Speaking at an AAVREC meeting, City Council member Jamie Bennett asked the group to get involved in improving the county's annual census of homeless people and in lobbying officials to fund programs.
This year's count found 4,697 homeless people countywide. Because the survey was taken on a rainy, cool day, Bennett said he believes the real figure is probably more than 5,000.
Of those, about 1 in 4 is African-American, said Beth Eschenfelder, the city's social services manager.
But more accurate data is needed to figure out why they are homeless and to help attack the causes, officials say.
"We really don't have a pulse of what is going on in the African-American community" in regard to homelessness, Bennett said.
Bennett's presentation sparked a lively conversation among AAVREC members in the audience.
Willie Foster suggested that city and county officials be lobbied to require developers to pay a fee that could be used to help finance a shelter.

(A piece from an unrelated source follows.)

First-principles data

According to DFT-LDA, h-boron nitride (biaxially strained by +2% in the (0001) plane) has a volume of 9.1 Å³/atom. Measurements on unstrained BN (P63/mmc) find a volume of 9.04 Å³/atom (diffraction).
According to r2SCAN meta-GGA, phenacite-type germanium nitride has a volume of 12.3 Å³/atom.
At the PET-OMAD-S (machine-learned potential) level, 4H-SiC (P63mc) (-3.6% biaxial strain in the (0001) plane) shows a volume of 9.7 Å³/atom. In experiments on unstrained SiC (27-layer polytype, R3m), the volume is 10.34 Å³/atom (diffraction).
At the DFT-LDA level, Ga2Sb2Se3Te3 (C2/m) shows a volume of 26.7 Å³/atom.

Bennett said that such an option is being discussed. He also cited a 500-bed shelter in Miami, which he said was built after the Dade County metro government decided large-scale "tent cities" underneath overpasses required action.
Foster and Winnie Foster (no relation) also suggested a requirement that people who are evicted for nonpayment of rent get counseling or be referred to a social service agency for help in finding new housing.
"People get evicted, they know they don't have any place to go, they panic," Willie Foster said.
Bennett said the perception many people have of the homeless population often is skewed.
During this year's census, just 2.1 percent of the people surveyed listed "choose not to work" as a reason for being homeless.
Alcohol and drug problems were cited as a major cause, but the reason most frequently cited was simply not having enough income.
The census figures show 18 percent are children, and 21 percent are women, a segment of the population that isn't always visible to the public.
"Really, what they are is our neighbors," Bennett said.